Last month alone, St. John, Thunder Bay, London, Kenora, Whitehorse, Dawson City, Kelowna, Vancouver and half a dozen small towns I’ve never heard of announced new affordable housing initiatives. Many of these involved municipal contributions such as free land or waived development charges and property taxes. (In really inspiring news, Ottawa just decided to reinvest $10 million in savings from uploaded social service costs, plus an additional $4 million from the City’s capital budget, in homelessness and social housing initiatives.)

Nor is it a “left wing thing.”

Councillor Mammoliti, the former Chair of the Affordable Housing Committee, championed the City’s 10-year affordable housing plan, and proved to be a Yes-in-my-BackYard crusader. At the overnight Executive Committee meeting Councillor Bailão, the current Chair, was quick to question KPMG about their report’s impact on the social housing waiting list.

They both know that everyone – suburbanite or downtowner, cyclist or driver, Atwood reader or not – needs a home they can afford.

It takes money to get money.

The AHO’s net budget, according to KPMG, is $1.3 million. Over the past ten years, that $1.3 million has delivered an average $36 million per year in senior government funding. Where else can we get 27 federal/provincial dollars for every municipal dollar spent?

Could some of this work be done more cheaply by a non-profit organization, or through consolidating with other City divisions? Maybe. But there is a certain legitimacy in government taking responsibility for allocating public funds. And given the modest savings KPMG describes, I’m not sure it’s worth setting up entirely new administrative systems.

There is a need for debate. 

It’s not about the way the AHO is organized. That’s small potatoes. It’s about how we allocate senior government funding for greatest impact.

Last month the Federal Government announced an Affordable Housing Framework worth $1.4 billion Canada-wide in combined federal/provincial funding. How will Toronto spend its share?

We all have our own priorities. My own faves?

  • City-building initiatives such as the West Donlands, using federal dollars to develop successful mixed-income neighbourhoods.
  • Affordable home ownership – a chance for people with modest means to build equity, at (if I’m interpreting the numbers correctly) 1/9th the public cost of creating rental housing
  • Family units at affordable rents – something the private sector is just not building on its own.
  • The Residential Rehabilitation Assistance Program (RRAP). Since 1973 this unassuming program has helped disabled people stay in their homes, created secondary suites, and converted non-residential buildings into affordable housing. From 2005 – 2009, the average RRAP loan to Toronto homeowners or landlords was $8,700 per unit, creating or repairing 924 units per year.

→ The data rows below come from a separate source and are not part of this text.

At the DFT-r2SCAN level, monoclinic SrIn2Sn3 (space group C2/c) shows a CIELAB lightness L* of 89, a CIE a* of 0.00, a b* value of 0.00 and a C* (CIELAB color) of 0.00.
According to DFT-r2SCAN, orthorhombic SrPt2Al5 (space group Immm) has a CIELAB lightness L* of 77, a CIE a* of 3, a b* value of -2 and a C* (CIELAB color) of 4.
At the DFT-r2SCAN level, tetragonal BaCu4Ga2 (space group I4/mcm) shows a CIELAB lightness L* of 74, a CIE a* of 4, a b* value of 1 and a C* (CIELAB color) of 4.
According to DFT-r2SCAN, Zr4PdPt3 (space group Pm) has a CIELAB lightness L* of 76, a CIE a* of 0.00, a b* value of 6 and a C* (CIELAB color) of 6.
At the DFT-r2SCAN level, monoclinic Pt2Cu5Au2 (space group C2/m) shows a CIELAB lightness L* of 82, a CIE a* of 1, a b* value of 5 and a C* (CIELAB color) of 5.
According to DFT-r2SCAN, Cu5Au6Si (space group Immm) has a CIELAB lightness L* of 84, a CIE a* of 5, a b* value of 13 and a C* (CIELAB color) of 13.
According to DFT-r2SCAN, tetragonal BaPdInSi2 (space group I4mm) has a CIELAB lightness L* of 76, a CIE a* of 0.00, a b* value of 4 and a C* (CIELAB color) of 4.
At the DFT-r2SCAN level, rhombohedral Y3MgCu4 (space group R-3m) shows a CIELAB lightness L* of 76, a CIE a* of -5, a b* value of 16 and a C* (CIELAB color) of 17.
Simulation summary

We ran PBEsol on GeSi7 [Pm, no. 6] (+1.2% [001] uniaxial strain) and found that its lowest zone-center optical phonon frequency (negative if imaginary) is 76.66 cm⁻¹.
When Si2GeSn [P-4m2, no. 115] ((001) biaxial strain, ε = -1%) is calculated with GFN1-xTB (tight binding), the lowest zone-center optical phonon frequency (negative if imaginary) is 31.74 cm⁻¹.
We ran PBEsol on β-trisilicon tetranitride (ε_biax = +2.4% in the (0001) plane, all other strains zero) and found that its lowest zone-center optical phonon frequency (negative if imaginary) is 186.4 cm⁻¹ and its mean clamped-ion dielectric constant is 4.398. In the lab, unstrained Si3N4 (P63/m) shows an electronic permittivity of 4.
We ran SevenNet-0+D3(BJ) (machine-learned potential) on potassium lithium tantalum oxide (KLiTa2O6) [Pmm2, no. 25] and found that its lowest zone-center optical phonon frequency (negative if imaginary) is 73.32 cm⁻¹.
When Al3PAsSb [P3m1] is calculated with PET-MAD-S 1.6 (machine-learned potential), the lowest zone-center optical phonon frequency (negative if imaginary) is 58.93 cm⁻¹.
When ZnTe [P6422] is calculated with Stillinger-Weber (force field) (remark: doubtful: it relaxed to a cell whose proportions differ from the given one's by over 8%), the lowest zone-center optical phonon frequency (negative if imaginary) is 58.44 cm⁻¹.
When CuAu-ordered InGaP2 [P-4m2, no. 115] is calculated with SevenNet-l3i5+D3(BJ) (machine-learned potential), the lowest zone-center optical phonon frequency (negative if imaginary) is 86.93 cm⁻¹.
When dhcp palladium is calculated with GFN1-xTB (tight binding), the lowest zone-center optical phonon frequency (negative if imaginary) is 36.52 cm⁻¹.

DFT results

At the r²SCAN+rVV10 shifted to the HSE06 gap level, RbTlCl2F2 (Cmcm, #63) shows a refractive index at 589 nm for light polarized along a of 1.64, a b-axis refractive index at 589 nm of 1.87 and a nc(589 nm) of 1.62.

At the r²SCAN level, Zr4VFe5 (P4/mmm, #123) shows an interband imaginary permittivity ε″ at 3 eV of 18 and an interband imaginary permittivity ε″ at 5 eV of 12.

At the r²SCAN level, RhSbS (Pca2_1, #29) shows an electric field gradient Vzz at Rh of -3.87 ×10²¹ V/m², a Rh quadrupolar asymmetry parameter ηQ of 0.31, an electric field gradient Vzz at Sb of 36.4 ×10²¹ V/m², a Sb quadrupolar asymmetry parameter ηQ of 0.07, an absolute value of the nuclear quadrupole coupling constant of antimony of 478 MHz and a highest zero-field quadrupole resonance frequency of the Sb nuclei of 143 MHz.

According to r²SCAN+rVV10, ZrBi2 (Pnnm, #58) has a ρ × λ (worst axis) of 131 ×10⁻¹⁶ Ω m².

According to r²SCAN, Mg2TaPd9 (P4/mmm) has a bulk modulus B of 160 GPa.

At the r²SCAN+rVV10 level, CsAgScTe3 (P2_1/m, #11) shows an average QTAIM atomic volume of Cs of 38.7 Å^3, an average QTAIM atomic volume of Ag of 21.4 Å^3, an average QTAIM atomic volume of Sc of 11.7 Å^3 and an average QTAIM atomic volume of Te of 43.1 Å^3.

According to r²SCAN, NiPt (P-6m2, #187) has a reflectance at 450 nm of 64 %, a reflectance at 550 nm of 70 %, a reflectance at 633 nm of 74 % and a reflectance at 650 nm of 74 %.

According to GW (G0W0@r²SCAN), Zn3BeTe4 (P-43m, #215) has a calculated band-gap energy of 3.16 eV.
Crystal; Symmetry; Functional; Theoretical VBM–CBM gap [eV]
Cl1 S1 Y1; Pmmn, no. 59; hybrid DFT (HSE06); 3.90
At the RPBE//r2SCAN+rVV10 level, the etch step (*O)3Si(OH) + COF2(g) → (*O)3SiF + COF(OH)(g) (COF2 replacing OH) on amorphous SiO2 with 4.1 OH per nm² (at a site where one Si atom starts bonded to O at 1.59, O at 1.61, O at 1.64, O at 1.65 Å, 1.45 nm² cell) (remark: r2SCAN+rVV10 missed its lab check on barriers; one patch of a glass that a learned potential made; one site of one small amorphous model; the surface is metastable, as it has a lower form) shows an E$_{a}$ from the adsorbed state of 1.71 eV, an energy of the transition state relative to the isolated reactants of 1.67 eV and a reverse barrier from the adsorbed products of 2.39 eV.

According to rev-vdW-DF2 with HSE06 band edges, Zn on In's site in InAl7N8 in Cm (an ordered alloy, with the pure elements as reservoirs) (remark: not checked against measurements) has a ΔH$_{f}$ (E$_{F}$ = E$_{VBM}$ + E$_{g}$/2) of -0.23 eV and a favoured charge state with the Fermi energy at the middle of the band gap of -1 e.

According to PBE0-D3(BJ)//ωB97X-D3(BJ), gaseous Mo(O)Et (name: ethyloxomolybdenum) (remark: not checked against measurements) has a vertical ionisation energy (VIE) of 7.33 eV and an EA (vertical) of 0.51 eV.

At the r2SCAN with semicore states level, an O atom (bonded to 1 Ga and 3 Zn at 1.85 to 2.09 Å) in amorphous phase of InGaZnO$_{4}$ (3 K/ps quench) (defect-free, quenched sample 4) (remark: such values missed their lab check; a learned potential made the glass) shows a ¹⁷O quadrupolar coupling constant C_Q of -3.13 MHz.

First-principles data

1. monoclinic copper germanium sulfide: PET-OMat-S+D3(BJ) (machine-learned potential) volume 18 Å³/atom
2. tetragonal Re2AlGaSi2 (space group P4mm), 1/1 SL: r2SCAN volume 14 Å³/atom
3. monoclinic Ca2ZnCdP2 (space group Cm), 1/1 SL: r2SCAN volume 23 Å³/atom
4. triclinic Sr2Sb2O4BrCl (space group P-1), 2/2 SL: MACE-MPA-0 (machine-learned potential) volume 22 Å³/atom
5. trigonal CuNi (space group P-3m1), 4/4 SL: CHGNet 0.3.0 (machine-learned potential) volume 11 Å³/atom
6. orthorhombic MoWIrPt5 (space group Amm2), 1/1 SL: PBEsol volume 15 Å³/atom
7. tetragonal MgZnO2 (space group P4/mmm), 1/1 SL: HSE06 volume 10 Å³/atom
8. AgAuAl2S4 (space group P3m1), 1 + 1 superlattice: r2SCAN volume 18 Å³/atom
9. orthorhombic YLuGe2 (space group Pbcm), 2/2 SL: r2SCAN volume 22 Å³/atom
10. triclinic Nb4Se3S3 (space group P-1), 2/2 SL: GFN1-xTB (tight binding) volume 18 Å³/atom
11. tetragonal MgCdY6Al4 (space group P4/mmm), 1/1 SL: PET-OMat-S (machine-learned potential) volume 25 Å³/atom
12. 4H-zinc selenide: SevenNet-0 (machine-learned potential) volume 24 Å³/atom; vs experiment: ZnSe (F-43m): volume = 22.55 Å³/atom (diffraction)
First-principles data

compound	symmetry	case	method	remark	result
tetragonal titanium(I) fluoride	P4_2/mmc, tetragonal	at 10 GPa	LDA	-	density of electronic states g(E) within roughly 0.2 eV on either side of the Fermi level 0.996 states/eV per atom; mean Fermi speed 2.657 10⁵ m/s
hexagonal MoCoGe	P-62m, hexagonal	-	LDA	-	density of electronic states g(E) within roughly 0.2 eV on either side of the Fermi level 1.379 states/eV per atom; spin polarisation in the vicinity of the Fermi level -10.24 %; largest on-site spin moment 0.352 μB
hexagonal SnMoSe4	P-6m2, hexagonal	on the lattice of SnMoS4	LDA (VWN)	-	density of electronic states g(E) within roughly 0.2 eV on either side of the Fermi level 0.405 states/eV per atom
monoclinic elemental selenium	C2/m, monoclinic	at 4.5 GPa	r2SCAN	doubtful	density of electronic states g(E) within roughly 0.2 eV on either side of the Fermi level 0.114 states/eV per atom
iron dibromide	-	freestanding sheet	PBEsol	-	density of electronic states g(E) within roughly 0.2 eV on either side of the Fermi level 0.868 states/eV per atom; spin polarisation in the vicinity of the Fermi level -100 %; largest on-site spin moment 3.450 μB
orthorhombic GaBNSb	Pmm2, orthorhombic	-	PBEsol	-	density of electronic states g(E) within roughly 0.2 eV on either side of the Fermi level 0.182 states/eV per atom; mean Fermi speed 8.479 10⁵ m/s
monoclinic Cu4Al3	C2/m, monoclinic	-2% biaxial strain in the (001) plane	LDA	-	density of electronic states g(E) within roughly 0.2 eV on either side of the Fermi level 0.251 states/eV per atom
Sn3As2	Pn-3m	-	r2SCAN	doubtful: the k-mesh, or the interpolation on it, may be too coarse	density of electronic states g(E) within roughly 0.2 eV on either side of the Fermi level 0.267 states/eV per atom
tetragonal CrTiN2	P4/mmm, tetragonal	+1.2% uniaxial strain along [001]	PBEsol	-	density of electronic states g(E) within roughly 0.2 eV on either side of the Fermi level 0.399 states/eV per atom; mean Fermi speed 4.933 10⁵ m/s; spin polarisation in the vicinity of the Fermi level 3.36 %; largest on-site spin moment 2.309 μB; strain energy 2.260 meV atom⁻¹; uniaxial stress σ (positive in tension) 6.748 GPa
rhombohedral RuNbN2	R-3m, rhombohedral	-	LDA	-	density of electronic states g(E) within roughly 0.2 eV on either side of the Fermi level 0.411 states/eV per atom; mean Fermi speed 5.728 10⁵ m/s
trigonal InAlAsSb	P3m1, trigonal	-	PBEsol+D3	doubtful	density of electronic states g(E) within roughly 0.2 eV on either side of the Fermi level 0.036 states/eV per atom
BaSrIrO4	I4mm	-	PBEsol	-	density of electronic states g(E) within roughly 0.2 eV on either side of the Fermi level 0.533 states/eV per atom
rhombohedral CdAuAlSe4	R3m, rhombohedral	-	PBE	-	density of electronic states g(E) within roughly 0.2 eV on either side of the Fermi level 0.391 states/eV per atom
rock-salt HfN	Fm-3m	at 8 GPa	PBEsol+SOC	-	density of electronic states g(E) within roughly 0.2 eV on either side of the Fermi level 0.288 states/eV per atom; mean Fermi speed 11.12 10⁵ m/s
cubic Mn3RhN	Pm-3m, cubic	+2.4% biaxial strain in the (001) plane	r2SCAN	doubtful	density of electronic states g(E) within roughly 0.2 eV on either side of the Fermi level 1.363 states/eV per atom
trigonal GaAl3As4	P-3m1, trigonal	-1.2% biaxial strain in the (11-20) plane	RPBE	-	density of electronic states g(E) within roughly 0.2 eV on either side of the Fermi level 0.283 states/eV per atom
trigonal Zr2Si3C3Sn2	P3m1, trigonal	at 2 GPa	optB88-vdW	-	density of electronic states g(E) within roughly 0.2 eV on either side of the Fermi level 0.539 states/eV per atom
Hf2Zr3N5	C2/m	-2.4% biaxial strain in the (010) plane	PBEsol	-	density of electronic states g(E) within roughly 0.2 eV on either side of the Fermi level 0.306 states/eV per atom; strain energy 23.56 meV atom⁻¹; average in-plane stress (tensile positive) -13.95 GPa
hexagonal LiIn3	P6_3/mmc, hexagonal	-	PBE	doubtful	density of electronic states g(E) within roughly 0.2 eV on either side of the Fermi level 0.369 states/eV per atom
bcc titanium	-	-	r2SCAN	-	density of electronic states g(E) within roughly 0.2 eV on either side of the Fermi level 2.216 states/eV per atom; mean Fermi speed 2.954 10⁵ m/s
WNbS4	-	freestanding sheet	PBE	-	density of electronic states g(E) within roughly 0.2 eV on either side of the Fermi level 0.452 states/eV per atom
Si2CGe	Pmn21	-	vdW-DF-cx	-	density of electronic states g(E) within roughly 0.2 eV on either side of the Fermi level 0.125 states/eV per atom
Ag	C2/m	+2.4% biaxial strain in the (001) plane, other dimensions held	rVV10	-	density of electronic states g(E) within roughly 0.2 eV on either side of the Fermi level 0.287 states/eV per atom; mean Fermi speed 13.69 10⁵ m/s; strain energy 11.54 meV atom⁻¹; average in-plane stress (tensile positive) 3.984 GPa
tetragonal TiNb2N3	I4/mmm, tetragonal	+1% uniaxial strain along [110]	PBE	-	density of electronic states g(E) within roughly 0.2 eV on either side of the Fermi level 0.481 states/eV per atom; strain energy 1.901 meV atom⁻¹; uniaxial stress σ (positive in tension) 5.924 GPa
formula	space group	case	theory	remark	result
diamond cubic Si	-	platinum–oxygen defect pair (Pt_Si–O_i), charge 0, Cs symmetry, local vibrational mode: the highest of 2, an asymmetric Si-O-Si stretch	r2SCAN	-	vibrational frequency in the harmonic approximation 1111 1/cm; harmonic wavenumber for a supercell of 64 lattice sites with single-k-point sampling 1099 1/cm; ω_harm (¹⁶O→¹⁸O at defect O) 1060 1/cm
β-Si3N4(0001) covered with NH2 (6.0 nm⁻²) and NH (6.0 nm⁻²)	-	cell's unreacted N-H bonds (18, held in place) around the step N-H* + Hf(OMe)4 → N-Hf(OMe)3* + MeOH, 1.5 nm² surface cell	PBEsol Born charges	not checked against measurements; the product may have lower forms; rough, from few k-points	total stretching-mode intensity I_IR after the reaction step (surface-normal field) 120 km/mol
clean Co(0001)	-	F atom (in F4S; bonded to S; F-S 1.55 Å; one of 2 alike) of reacted SF6 (split into F4S (on Co) and 2 × F (on Co)), adsorbate coverage of 1.19 per nm²	r2SCAN ΔSCF on r2SCAN+rVV10 geometries	its lab check passed, but had no case like this; other products may be lower; a charge-transfer final state, so the main line may lie higher	F 1s binding energy (referenced to the Fermi level, calibrated to one measured line) 687.24 eV
HfO2 (polar orthorhombic Pca2₁) doped with Mg on 3.12% of the cation sublattice and charge-balanced by vacancies on 1.56% of O sites	-	ε = -1% (biaxial), (111) film, Hf31MgO63 SQS supercell, uniform P reversal, oxygen moving across the cation planes via a Pbcm structure	PBEsol	the same calculation in r2SCAN+rVV10 missed its lab check; real films switch at far lower fields	intrinsic coercive field for forward switching, from the steepest slope of the energy path 17.6 MV/cm; intrinsic switching field from the maximum slope of the energy path, backward 17.6 MV/cm
wurtzite GaN	P63mc	Ge on N's site, net spin 1 μB at charge 0 and 0 μB at charge -1	DD-r2SCAN	such barriers missed their lab check, and real ones can be far lower	ΔE_b for electron capture, q = 0 (classical, from potential energy curves along the configuration coordinate) 0.45 eV; ΔE_b for e⁻ capture (Marcus), initial charge state 0 0.52 eV; nonradiative hole capture barrier in the Marcus approximation, charge state -1 before capture 1.05 eV
gaseous S(OH)2	-	name: dihydroxosulfur	PBE0-D3(BJ)//ωB97X-D3(BJ)	not checked against measurements; the ion is at best metastable	AEA 0.08 eV; vertical detachment energy (VDE) of the anion 2.44 eV
amorphous 1:1:4 indium-gallium-zinc oxide	-	Ga atom (with a share of the trapped electrons; neighbours O at 1.89, 1.91 and 1.94 Å; nearest metal Zn at 2.93 Å; 2.48 Å from the defect) at interstitial H (charge -1; as a hydroxyl; nearest metals Ga at 2.5 Å, In at 2.5 Å, In at 2.6 Å, In at 2.7 Å and Zn at 2.8 Å)	LAK ΔSCF on r2SCAN geometries	not checked against measurements; a learned potential made the glass; it may ionize in a larger cell; metals trap two of the electrons, and in HSE06 such forms are almost never as stable as charge +1; includes a lasting rearrangement of the glass; without the cell's charged background, about 0.2 eV higher per unit of positive charge	ΔBE(Ga 2p) relative to the Ga mean in the defect-free film -1.29 eV
InGaZnO4 (amorphous, low density, 5.53 g/cm³)	-	O atom (of a hydroxyl; neighbours Ga at 1.94 Å (which has 4 O), Zn at 2.00 Å (4 O), In at 2.34 Å (5 O); H at 1.005 Å; 1.0 Å from the defect) at an O vacancy holding two H (charge +2; as one H on metal and a hydroxyl; the missing O was bonded to 2 In and 1 Zn; nearest metals In at 2.1 Å, In at 2.1 Å, Zn at 2.6 Å, Zn at 3.6 Å and Zn at 3.6 Å)	HSE06 on r2SCAN geometries	such values missed their lab check; a learned potential made the glass	nuclear quadrupole coupling constant C_Q of ¹⁷O -4.03 MHz; quadrupole asymmetry parameter η 0.26
dissociative (e,2e) ionization of gas-phase In(NH2) to NH2⁺ and neutral In	-	-	PBE0-D3(BJ)//ωB97X-D3(BJ)	not checked against measurements	0 K thermochemical threshold energy 14.04 eV
tetragonal (P42/nmc) Hf0.5Zr0.5O2 with Ba on 9.38% of the cation sites and compensating vacancies on 4.69% of the O sites	-	stress-free, one quasi-random Zr15Hf14Ba3O61 cell	r2SCAN+rVV10	not checked against measurements; the tetragonal cell is distorted, and is tetragonal only on average	smallest of the three pseudocubic lattice parameters 5.160 Å; intermediate edge length of the pseudocubic cell 5.161 Å; long-axis lattice parameter of the pseudocubic cell 5.166 Å
the gas-phase reaction Si(nBu)(NMe2)3 → SiH(NMe2)3 + C4H8	-	C4H8: 1-butene	r2SCAN-D4//PBE0-D3(BJ)	not checked against measurements	single-step enthalpy barrier at 298 K 320.1 kJ/mol
Ru(0001) with 1.0 Cl/nm² on the terrace	-	etch step *RuCl + *Cl → RuCl2(g) (the Ru is an adatom, and takes Cl from the terrace), 1.01 nm² supercell	r2SCAN+rVV10	not checked against measurements; a higher saddle may lie on the way; the open-shell product is less sure	effective activation energy E_a,eff (largest uphill climb from any state to a later one, desorption included) 5.22 eV
the gas-phase dissociative ionization e⁻ + RhCl2Br → RhClBr⁺ + Cl + 2 e⁻	-	-	r2SCAN-D4//ωB97X-D3(BJ)	not checked against measurements; a ground state's spin is unsure	0 K thermochemical threshold energy 11.99 eV
gas-phase reaction SeCl(NiPr2) → SeCl + NiPr2	-	-	ωB97M-V//PBE0-D3(BJ)	not checked against measurements	reaction enthalpy for bond cleavage at 298 K 223.9 kJ/mol; G(products) − G(reactants) at 298 K and 1 bar 171 kJ/mol; G(products) − G(reactants) at 500 K and 1 bar 135 kJ/mol; G(products) − G(reactants) at 700 K and 1 bar 99 kJ/mol
Co + Pd system (two neutral atoms in free space)	-	state: lowest found, energy reference: free atoms	scalar-relativistic ωB97M-V	not checked against measurements	pair potential V(r) at r = 0.7 Å 561.1 eV; pair potential V(r) at r = 0.8 Å 323.4 eV; pair potential V(r) at r = 0.9 Å 194.9 eV; pair potential V(r) at r = 1 Å 120.5 eV; pair potential V(r) at r = 1.1 Å 75.37 eV; pair potential V(r) at r = 1.2 Å 47.11 eV
gaseous Mo(iPrCp)2H⁺	-	singlet, rearranged, cation of: hydridobis(isopropylcyclopentadienyl)molybdenum	ωB97X-D3(BJ)	a ground state's spin is unsure	charge on the Mo atom from Hirshfeld population analysis (HPA) 0.48 e
the gas-phase reaction AlH2(iPr) → AlH3 + propene	-	-	transition-state theory on PBE0-D3(BJ)	not checked against measurements; the saddle lies below the separated products	log10 of the high-pressure-limit unimolecular rate constant k∞ in s⁻¹ at 200 °C 0.7; log10 of the high-pressure-limit unimolecular rate constant k∞ in s⁻¹ at 300 °C 2.8; log10 of the high-pressure-limit unimolecular rate constant k∞ in s⁻¹ at 400 °C 4.3
fluorinated anatase TiO2(101), with 10.3 F per nm²	-	reaction Ti* + 4 F* + Hhfac(g) → Ti vacancy + TiF3(hfac)(g) + HF(g) at a top Ti atom (originally bonded to 4 O and 2 F), 1.16 nm² supercell	HSE06-D3(BJ)//r2SCAN+rVV10	r2SCAN+rVV10 missed its lab check on which materials etch	overall ΔE per removed atom 3.80 eV
zinc-blende GaP	F-43m	B on P's site, charge -2, no free-carrier scattering, 1e20 defects/cm³	PBEsol (partly with r2SCAN force constants) + T-matrix and Boltzmann transport	the same calculation in r2SCAN missed its lab check on dopants that give free carriers; the defect's scattering is probably a little low	κ_lat at 300 K with the defect modeled as a pure force-constant perturbation 71.5 W/(m·K)
fluorine interstitial (F_i) in a-In-Ga-Zn-O with In:Ga:Zn = 2:1:2	-	fluoride site in the -1 state, F–cation distances 2.06 Å (Zn), 2.09 Å (Zn), 2.37 Å (In), E_F at the CB edge, w.r.t. ½F2	r2SCAN	a learned potential made the glass; not checked against measurements; one site in one model	formation energy of the defect in the -1 charge state -2.96 eV
CuAl2-type Cr2B	-	structure optimized with r2SCAN	HSE06	the lattice has imaginary phonons at 295 K in one or more functionals	Sharvin conductance per unit area through the (001) plane 0.965 ×10¹⁵ S/m²; Sharvin conductance per unit area through the (100) plane 0.481 ×10¹⁵ S/m²; Sharvin conductance per unit area through the (110) plane 0.481 ×10¹⁵ S/m²; Sharvin conductance per unit area through the (101) plane 0.785 ×10¹⁵ S/m²; Sharvin conductance per unit area through the (111) plane 0.695 ×10¹⁵ S/m²
zincblende GaAs	F-43m	carbon–hydrogen defect pair (C_As–H_i), charge 0, C3v symmetry, local vibrational mode: the 3rd highest of 4, 2-fold degenerate	HSE06 at r2SCAN's lattice	-	harmonic wavenumber for a supercell of 64 lattice sites with single-k-point sampling 569 1/cm
W(CO)5 on W(110)	-	-	rev-vdW-DF2	-	net atoms-in-molecules (AIM) charge of the adsorbate -3.21 e; ΔΦ_ads at an area of 1.78 nm² per adsorbate 0.25 eV; wavenumber of the stiffest harmonic adsorbate mode 2019 1/cm
gas-phase reaction Rh(allyl)(cod) + NH3 → Rh(NH2)(cod) + propene	-	cod: 1,5-cyclooctadiene	transition-state theory on PBE0-D3(BJ)	not checked against measurements; the saddle lies below the separated products; the barrier from the reactants' complex may be much higher	base-10 logarithm of the per-molecule reaction rate in s⁻¹ at 200 °C and p(co-reactant) = 100 Pa -5.2; base-10 logarithm of the per-molecule reaction rate in s⁻¹ at 300 °C and p(co-reactant) = 100 Pa -4.0; base-10 logarithm of the per-molecule reaction rate in s⁻¹ at 400 °C and p(co-reactant) = 100 Pa -3.0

If I were the Housing Queen I’d expand RRAP’s restrictive federal eligibility requirements, pour more money in, and use it as an engine to bring second apartments to those acres of suburban homes with full basements. Can you think of a cheaper way to expand the rental stock and help homebuyers enter the market, without spending a single dollar on public infrastructure?

Someone needs to speak for housing.

In federal and provincial government, we establish ministries to reflect the issues we know to be important — health, education, environment – or the people who will benefit from concerted action: veterans, children and youth, aboriginal peoples.

There’s no more important City business than ensuring we can all afford to live in Toronto, and that our kids can do the same. That’s why we need an Affordable Housing Committee, backed by a smart and experienced AHO staff. Everything else is detail.